Principle:Risingwavelabs Risingwave External Query Engine Integration
| Knowledge Sources | |
|---|---|
| Domains | Data_Lake, Query_Processing, Interoperability |
| Last Updated | 2026-02-09 07:00 GMT |
Overview
A data interoperability mechanism that enables external query engines (Presto, Trino, Spark) to read streaming results written to Iceberg tables by RisingWave.
Description
External Query Engine Integration closes the loop in a real-time lakehouse architecture. After RisingWave writes streaming data to Iceberg tables, external analytical engines can query those same tables using their native SQL interfaces.
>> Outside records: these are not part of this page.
Simulation summary

According to r²SCAN, NiLiO2 (space group P21/c) has a formation energy of -1.55 eV atom⁻¹. In the lab, NiLiO2 (R-3m) shows a formation enthalpy of -593.2 kJ/mol, or -1.537 eV/atom (powder, 298 K, high-temperature oxide melt drop solution calorimetry).
At the r²SCAN level, RbIrF7 (space group P312) shows a formation energy of -1.90 eV atom⁻¹.
At the r2SCAN+rVV10 level, RaBa2Sb2 (space group Pnma) shows a formation energy of -1.25 eV atom⁻¹.
At the r²SCAN level, GaNb2Ti2 (space group I4/mmm) shows a formation energy of -0.15 eV atom⁻¹.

Computed values

When β-Ga2Se3 (space group Cc) is calculated with PET-OMAD-S (machine-learned potential), the shear modulus (Hill average) is 22.75 GPa, the Young's modulus (Hill average) is 54.79 GPa, the Poisson's ratio (Hill average) is 0.204, the longitudinal speed of sound in a polycrystal is 3.462 km/s, the transverse speed of sound in a polycrystal is 2.111 km/s and the elastic Debye temperature is 239.0 K. Experiment gives Ga2Se3 (F-43m) a Young's modulus of 60.5 GPa (Berkovich nanoindentation). We ran DFT (LDA) on Cu₂TlGaSe₄ (space group I4̄2m) and found that its shear modulus (Hill average) is 24.52 GPa, its Young's modulus (Hill average) is 65.68 GPa, its elastic constant C11 is 88.37 GPa, its elastic constant C12 is 57.66 GPa, its elastic constant C13 is 58.69 GPa and its elastic constant C33 is 86.56 GPa. When Hf₄PdPt₃Ge₄ (space group P4̄3m) is calculated with PET-MAD-S 1.6 (machine-learned potential), the shear modulus (Hill average) is 55.71 GPa, the Young's modulus (Hill average) is 148.8 GPa, the elastic constant C11 is 198.7 GPa, the elastic constant C12 is 127.2 GPa, the elastic constant C44 is 75.05 GPa and the Poisson's ratio (Hill average) is 0.336. We ran MACE-MPA-0 (machine-learned potential) on VWSi2C4 (space group P3m1) and found that its shear modulus (Hill average) is 45.68 GPa, its Young's modulus (Hill average) is 126.8 GPa, its elastic constant C11 is 297.3 GPa, its elastic constant C12 is 133.2 GPa, its elastic constant C13 is 138.7 GPa and its elastic constant C33 is 285.7 GPa. When Sc₂CF₂ (space group R3̄m) is calculated with PET-MAD-S 1.6+D3(BJ) (machine-learned potential), the shear modulus (Hill average) is 38.30 GPa, the Young's modulus (Hill average) is 96.59 GPa, the elastic constant C11 is 248.3 GPa, the elastic constant C12 is 49.97 GPa, the elastic constant C13 is 18.54 GPa and the elastic constant C33 is 65.23 GPa. We ran PET-MAD-S 1.6 (machine-learned potential) on NbZrTa₂Si₂ (space group Fmm2) and found that its shear modulus (Hill average) is 101.6 GPa, its Young's modulus (Hill average) is 251.7 GPa, its Poisson's ratio (Hill average) is 0.238, its longitudinal speed of sound in a polycrystal is 5.460 km/s, its transverse speed of sound in a polycrystal is 3.201 km/s and its elastic Debye temperature is 412.5 K. We ran MACE-MPA-0 (machine-learned potential) on Cs₃La₃TeS₅ (space group Cm) and found that its shear modulus (Hill average) is 12.28 GPa, its Young's modulus (Hill average) is 32.33 GPa, its highest zone-centre vibration of the computed cell is 218.6 cm⁻¹, its energy of mixing from CsLaTe2 and CsLaS2 in the R3m structure is 17.62 meV/atom, its Poisson's ratio (Hill average) is 0.316 and its longitudinal speed of sound in a polycrystal is 3.244 km/s. We ran SevenNet-0+D3(BJ) (machine-learned potential) on Li₄BaSb₂ (space group R3̄m) and found that its shear modulus (Hill average) is 17.01 GPa, its Young's modulus (Hill average) is 43.79 GPa, its elastic constant C11 is 70.40 GPa, its elastic constant C12 is 27.46 GPa, its elastic constant C13 is 15.61 GPa and its elastic constant C33 is 55.08 GPa.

Task: estimate the r²SCAN+rVV10 result for C2 I1 N1 O1 [P-1].
Answer: electron effective mass 2.10 m_e

Task: estimate the DFT (r2SCAN) result for Cs2 Rb1 S2 Se2 Ta1 [P2].
Answer: electron effective mass 0.99 m_e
HSE run on InCuSiSe4 (space group I-4), at the lattice parameters of CuGaSiSe4 finished: calculated direct gap E_g,dir = 2.309 eV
First-principles data

| formula | symmetry | method | result |
|---|---|---|---|
| magnesium tetrafluoroborate | C2/c | r2SCAN+rVV10 shifted to the HSE06 gap | long-wavelength index of refraction 1.33; optical dielectric constant 1.77; refractive index n (λ = 589 nm) 1.33; long-wavelength birefringence 0.010; birefringence Δn at 589 nm 0.010; Abbe number 160 |
| barium squarate | I4/mcm | r2SCAN shifted to the HSE06 gap | long-wavelength index of refraction 1.84; optical dielectric constant 3.37; refractive index n (λ = 589 nm) 1.89; long-wavelength birefringence 0.218; birefringence Δn at 589 nm 0.246; Abbe number 20 |
| TlAg2VCl6 | P1 | r2SCAN+U+rVV10 shifted to the HSE06 gap | long-wavelength index of refraction 2.02; optical dielectric constant 4.10; refractive index n (λ = 589 nm) 2.15; long-wavelength birefringence 0.047; birefringence Δn at 589 nm 0.109; optical absorption edge at 1 μm⁻¹ (direct transitions only) 2.34 eV |
| RbTlHgCl4 | P2_1/m | r2SCAN+rVV10 shifted to the HSE06 gap | long-wavelength index of refraction 1.85; optical dielectric constant 3.41; refractive index n (λ = 589 nm) 1.90; long-wavelength birefringence 0.105; birefringence Δn at 589 nm 0.115; Abbe number 25 |
| Na2Cr3NbSe8 | P2/m | r2SCAN shifted to the HSE06 gap | long-wavelength index of refraction 3.58; optical dielectric constant 12.8; refractive index n (λ = 589 nm) 2.97; long-wavelength birefringence 1.425; birefringence Δn at 589 nm 0.219; optical absorption edge at 1 μm⁻¹ (direct transitions only) 0.65 eV |
| TbTaO4 | P2/c | r2SCAN shifted to the HSE06 gap | long-wavelength index of refraction 2.04; optical dielectric constant 4.16; refractive index n (λ = 589 nm) 2.07; long-wavelength birefringence 0.114; birefringence Δn at 589 nm 0.124; Abbe number 44 |
| La2Ag2As3 | C2/m | r2SCAN shifted to the HSE06 gap | long-wavelength index of refraction 4.06; optical dielectric constant 16.5; refractive index n (λ = 589 nm) 4.20; long-wavelength birefringence 0.391; birefringence Δn at 589 nm 1.049; optical absorption edge at 1 μm⁻¹ (direct transitions only) 0.79 eV |
| In7Te10 | R32 | r2SCAN+rVV10 shifted to the HSE06 gap | long-wavelength index of refraction 2.92; optical dielectric constant 8.52; refractive index n (λ = 589 nm) 3.45; long-wavelength birefringence 0.024; birefringence Δn at 589 nm 0.002; optical absorption edge at 1 μm⁻¹ (direct transitions only) 1.81 eV |
| FeV6Sb3O24 | R3 | r2SCAN+U shifted to the HSE06 gap | long-wavelength index of refraction 1.94; optical dielectric constant 3.76; refractive index n (λ = 589 nm) 2.00; long-wavelength birefringence 0.009; birefringence Δn at 589 nm 0.010; Abbe number 20 |
| titanium(IV) pyrophosphate | P2_1/c | r2SCAN shifted to the HSE06 gap | long-wavelength index of refraction 1.77; optical dielectric constant 3.13; refractive index n (λ = 589 nm) 1.81; long-wavelength birefringence 0.062; birefringence Δn at 589 nm 0.070; Abbe number 26 |
| C12H12Br3N2Sb | P-1 | r2SCAN+rVV10 shifted to the HSE06 gap | long-wavelength index of refraction 1.92; optical dielectric constant 3.69; refractive index n (λ = 589 nm) 2.00; long-wavelength birefringence 0.209; birefringence Δn at 589 nm 0.230; Abbe number 16 |
| K3CeBi2Te6 | C2/m | r2SCAN+rVV10 shifted to the HSE06 gap | long-wavelength index of refraction 2.65; optical dielectric constant 7.01; refractive index n (λ = 589 nm) 2.86; long-wavelength birefringence 0.227; birefringence Δn at 589 nm 0.309; optical absorption edge at 1 μm⁻¹ (direct transitions only) 3.60 eV |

- reaction Rh(cod)(Cp)* → Rh(Cp)* + cod* on Rh(111) precovered with 5.7 NH per nm², 1.57 nm² cell, cod: 1,5-cyclooctadiene: RPBE//rev-vdW-DF2 (remark: DFT didn't follow the whole path; it binds differently on the clean surface; the clean surface's value is doubtful) ΔEa,app (covered − clean), with gas-phase reference states 0.88 eV
- Ru(EtCp)2 adsorbed on Ru(0001) precovered with 10.1 H per nm², 1.59 nm² cell: r2SCAN+rVV10//rev-vdW-DF2 (remark: the same calculation in rev-vdW-DF2 missed its lab check on clean surfaces; the search may have missed a lower arrangement of the layer) adsorption energy E_ads (negative = bound) -1.61 eV, adsorption energy difference from the bare surface (positive if weaker) 0.22 eV
- the gas-phase dissociation NiCl2(py)⁻ → NiCl(py)⁻ + Cl, py: pyridine: ωB97M-V//ωB97X-D3(BJ) (remark: not checked against measurements; spin-contaminated) energy change on dissociation at 0 K 4.31 eV
- gas-phase reaction TaF4(NiPr2) → TaF4 + NiPr2: CCSD(T)//PBE0-D3(BJ) (remark: not checked against measurements) BDE_298 369.6 kJ mol⁻¹
- freestanding (111)-oriented Hf₀.₅Zr₀.₅O₂ thin film 8 cation layers thick, cut from the ferroelectric orthorhombic Pca2_1 phase, 4 H₂O adsorbed for every 45 Å² of each face, alternately stacked Hf and Zr planes, polar direction parallel to c: one-shot HSE06 on r2SCAN+rVV10 orbitals and geometries (remark: this method missed its lab check; some molecules are loosely bound and turn easily; sensitive to the arrangement of H; the k-mesh can miss a band edge) bulk-referenced ionization potential of the positively polarized surface 5.29 eV, ionization energy from the bulk VBM at the negative polar surface 9.63 eV
- amorphous In-Ga-Zn oxide (In:Ga:Zn = 2:2:1), O atom (bonded to 4 In; 3.74 Å from the defect) at interstitial H (charge +1; as a hydroxyl; nearest metals Zn at 2.5 Å, Zn at 2.6 Å, Ga at 2.7 Å, In at 2.7 Å and In at 2.9 Å): r2SCAN meta-GGA (remark: such values missed their lab check; a learned potential made the glass) ¹⁷O quadrupolar coupling constant C_Q -2.06 MHz, EFG asymmetry parameter η 0.84
- clean α-Al₂O₃(0001) surface, N atom (bonded to 2 C and Zr, and to Al of the surface; one of 3 alike) of intact adsorbed Zr(NEtMe)4, areal coverage of 0.73 per square nanometer: PBEsol ΔSCF on r2SCAN+rVV10 geometries (remark: its lab check passed, but had no case like this) EB(N 1s) (adsorbate-free surface E_vac = 0, calibrated to one experimental line) 403.63 eV
- O-site N dopant in amorphous InGaZnO (In/Ga/Zn = 1/1/2), parent site O, CN = 4: Zn 1.97 Å, In 2.12 Å, In 2.17 Å, In 2.30 Å, Fermi level: CBM, references: ½N₂, ½O₂: HSE06 hybrid DFT (remark: a learned potential made the glass; not checked against measurements, and a related check on crystals missed; a single hole may be bound too weakly; one site in one model) formation energy of the defect in the 0 charge state 4.79 eV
Within r²SCAN, orthorhombic RbNbO3 [Imma] is found to have a formation enthalpy of -2.6 eV per atom. trigonal KCo2F6 [P312] was studied in r²SCAN+U (remark: the magnetic order is undecided), where its highest magnetic moment on any atom equals 3.14 μB, its saturation magnetisation μ_0M_s equals 0.59 T and its magnetic energy difference ΔE = E_other − E_FM (lowest-energy other order) equals 0.0 meV per magnetic atom. Within r²SCAN, tetragonal FeGeAs2 [I-42d] is found to have a highest magnetic moment on any atom of 3.04 μB, a saturation magnetisation μ_0M_s of 0.00 T, a magnitude of the spin polarisation P at the Fermi energy of 0.0 % and a magnetic energy difference ΔE = E_other − E_FM (lowest-energy other order) of -208 meV per magnetic atom. Within optB86b-vdW, triclinic Cu2Br3Cl [P1] is found to have a highest magnetic moment on any atom of 0.34 μB, a saturation magnetisation μ_0M_s of 0.00 T and a magnetic energy difference ΔE = E_other − E_FM (lowest-energy other order) of -27 meV per magnetic atom. Within r²SCAN+rVV10, monoclinic SrSnI4 [C2/m] is found to have an average volume per atom of 43 A^3/atom. tetragonal Rb2VCl4 [I4/mmm] was studied in r²SCAN+U, where its formation enthalpy equals -2.0 eV per atom. Within PBE, hexagonal LuNi5 [P6/mmm] is found to have a highest magnetic moment on any atom of 0.41 μB, a saturation magnetisation μ_0M_s of 0.23 T, a magnitude of the spin polarisation P at the Fermi energy of 40 % and a magnetic energy difference ΔE = E_other − E_FM (lowest-energy other order) of 7 meV per magnetic atom. KNbO3 [Ima2] was studied in r²SCAN, where its D_calc equals 4.00 g cm⁻³, its decomposition energy ΔE_d (compound minus competing phases) equals 59 meV per atom and its E_coh per atom equals 5.88 eV per atom. When KNbO3 (orthorhombic, Amm2) is measured, the density is 4.621 g/cm³ (single crystal). Cs2BeCrCl6 [P21/m] was studied in r²SCAN+rVV10, where its formation enthalpy equals -1.9 eV per atom. Within r²SCAN, tetragonal VSeCl [I-4m2] is found to have a formation enthalpy of -1.3 eV per atom. Within r²SCAN, tetragonal EuRu2Si2 [I4/mmm] is found to have a net magnetic moment μ of 1.4 μB per atom. Within r²SCAN, monoclinic LiBe2(BO3)F2 [Cc] is found to have a formation enthalpy of -3.0 eV per atom.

Computed values

Task: estimate the PET-OMAD-S (machine-learned potential) result for IrRu₃W₄ in Fmm2.
Answer: B0 314 GPa

Q: What does DFT-PBEsol give for Pd₄TaMg₃ in P4/mmm?
A: The B0 is 126 GPa.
First-principles data

| crystal | symmetry | system | experimental value | functional | result |
|---|---|---|---|---|---|
| Mg$_{4}$GeS$_{2}$ | Fd$\bar{3}$m, no. 227 | - | - | r2SCAN | volume 23 Å³ per atom |
| Na$_{2}$Zn$_{2}$O$_{3}$ | P4$_{3}$2$_{1}$2, no. 96 | - | Na2Zn2O3 (P21/c): volume = 12.91 Å³/atom (diffraction) | r2SCAN | volume 13 Å³ per atom |
| Ni2PtGa | P4/mmm | - | - | PBEsol | largest atomic moment 0.29 μB; magnetisation 0.14 T; size of the spin polarisation at Fermi level 38 %; lead of parallel spins over the best other order 6 meV per magnetic atom |
| Ba2InSbO6 | Fm-3m | - | - | r2SCAN | calculated least direct gap 1.66 eV |
| NaBa$_{4}$Sb$_{3}$ | Pnma, no. 62 | - | - | r2SCAN+rVV10 | density 4.85 g/cm³; energy above competing phases 53 meV/atom; cohesive energy 3.45 eV/atom |
| Ta9Hg3N4 | P-31m | - | - | r2SCAN | formation energy -0.7 eV per atom |
| HfO$_{2}$ | P4$_{2}$/nmc, no. 137 | - | HfO2 (monoclinic, P21/c): smallest direct gap = 5.61 eV (powder, 300 K, diffuse reflectance); HfO2 (phase not stated): band gap = 5.8 eV (approximate), density = 10 g/cm³ | PBE0 | calculated least direct gap 7.17 eV; calculated band gap with spin-orbit coupling 7.09 eV; density 10.54 g/cm³; energy above competing phases 49 meV/atom |
| Ca3Mo2O9 | Pnma | (001) surface | - | r2SCAN | surface energy 0.4 J/m² |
Within DFT (LDA), Hf2S (P-3m1, no. 164) is found to have a density of states within about 0.4 eV of the Fermi energy of 0.325 states/eV per atom.
Within DFT-r2SCAN, Ta3NbV2C6 (P3m1) is found to have a density of states within about 0.4 eV of the Fermi energy of 0.393 states/eV per atom.
YScB4 (Pmmm, no. 47) (1 + 1 superlattice) was studied in HSEsol, where its density of states within about 0.4 eV of the Fermi energy equals 0.243 states/eV per atom.
YZrSb (P4/nmm) was studied in DFT-HSE06, where its density of states within about 0.4 eV of the Fermi energy equals 0.657 states/eV per atom.
Y3GeTe2 (C2/m) was studied in DFT-PBEsol, where its density of states within about 0.4 eV of the Fermi energy equals 0.337 states/eV per atom.
Within DFT-PBEsol, CoCd2O3 (Cc) (remark: not the ground state) is found to have a density of states within about 0.4 eV of the Fermi energy of 0.462 states/eV per atom, a spin polarization P close to the Fermi level of -84.40 % and a maximum local spin moment of 2.454 μB.
Within r²SCAN-L, Ta2HfAl9 (Fmmm, no. 69) is found to have a density of states within about 0.4 eV of the Fermi energy of 0.236 states/eV per atom.
Within DFT-HSE06, SrGe (P21/m, no. 11) is found to have a density of states within about 0.4 eV of the Fermi energy of 0.296 states/eV per atom.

Calculated properties

ordered Hf0.25Ti0.25Zr0.5O2 (P-1) was studied in PBE (remark: doubtful: it includes the strain energy of another functional's geometry), where its formation energy referenced to the P21/c phases of HfZrO4 and TiZrO4 equals 8.583 meV/atom.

First-principles data

Compound	Case	Functional	Remark	¹⁷O C_Q [MHz]	η_Q
amorphous phase of InGaZnO₄ (270 K/ps quench)	O atom (bonded to 3 In and 1 Ga; 3.53 Å from the defect) at interstitial H (charge +1; as a hydroxyl; nearest metals Ga at 2.6 Å, Zn at 2.7 Å, In at 2.7 Å, In at 3.0 Å and In at 3.0 Å)	r²SCAN	such values missed their lab check; a learned potential made the glass; includes a lasting rearrangement of the glass	-2.89	0.44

Computed values

gaseous GaHF2 (name: difluorohydridogallium) was studied in ωB97M-V//ωB97X-D3(BJ), where its ionization energy without geometry relaxation equals 13.31 eV. Within ωB97M-V//ωB97X-D3(BJ), gaseous Zn(vinyl)2 (name: divinylzinc) (remark: not checked against measurements) is found to have an ionization energy without geometry relaxation of 9.58 eV and an adiabatic ionization energy of 9.00 eV.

compound  symmetry  method  result
RbMgIn2Cl5  Immm  r2SCAN+rVV10 shifted to the HSE06 gap  refractive index extrapolated to infinite wavelength 1.89; high-frequency dielectric constant 3.58; index of refraction at 589 nm 1.96; Δn (long-wavelength limit) 0.068; birefringence at 589 nm 0.076; Abbe coefficient 19
Fr2MoCl6  Fm-3m  r2SCAN+U+rVV10  ΔEf -1.72 eV/atom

Task: estimate the GW (G₀W₀@PBE) result for ZnSiN2 in P3m1.
Answer: calculated E_g^dir 1.776 eV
Task: estimate the MACE-MPA-0 (machine-learned potential) result for a sheet of WMoO6 (+1% uniaxial strain along a shortest lattice vector).
Answer: energy relative to the unstrained cell 0.915 meV/atom and uniaxial stress, positive in tension 1.628 N/m

Task: estimate the EAM (force field) result for alpha-Fe ((001) in-plane biaxial strain of +1.5%).
Answer: energy relative to the unstrained cell 3.526 meV/atom and mean in-plane stress, positive in tension 3.239 GPa

Task: estimate the MACE-MPA-0 (machine-learned potential) result for HfZrO4 (#115) ((110) in-plane biaxial strain of +1%).
Answer: energy relative to the unstrained cell 2.707 meV/atom and mean in-plane stress, positive in tension 3.661 GPa

Task: estimate the PBE+D3 result for monoclinic InSe ((010) in-plane biaxial strain of +0.75%) (remark: doubtful: it relaxed to a cell whose proportions differ from the given one's by over 8%).
Answer: energy relative to the unstrained cell 0.736 meV/atom and mean in-plane stress, positive in tension 0.555 GPa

First-principles data

* the insertion of Si(OH)2 into H3Si-OH: CCSD(T) at the basis limit complex binding energy 11.20 kJ mol⁻¹, energy barrier of the insertion reaction 34.70 kJ mol⁻¹, reaction energy ΔE -150.62 kJ mol⁻¹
Computed values

Within DFT (r2SCAN), the zinc indium gallium oxide Zn2InGaO5 (Cm, No. 8) is found to have a modulus of hydrostatic compression of 158 GPa.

This provides:
- Decoupled compute: Different query engines can read the same data without coordinating with RisingWave
- Ecosystem compatibility: Organizations can use their existing Spark/Trino/Presto infrastructure
- Historical analytics: Query the complete history of streaming results, not just the latest snapshot
The integration relies on the Iceberg table format as a universal contract — any engine with an Iceberg connector can read the tables.
Usage
Use external query engine integration when:
- Running complex analytical queries that benefit from Spark/Trino optimizations
- Providing data access to teams using non-PostgreSQL tools
- Building reports that combine streaming and historical data
- Validating Iceberg sink output in integration tests
Theoretical Basis
Architecture:
RisingWave (streaming) → Iceberg Tables (S3/MinIO)
↑
Presto/Trino/Spark (batch) ─────┘
Query Flow:
1. External engine connects to Iceberg catalog
2. Reads table metadata (schema, partitions, snapshots)
3. Plans query over Parquet data files
4. Executes distributed scan on object storage
5. Returns results to user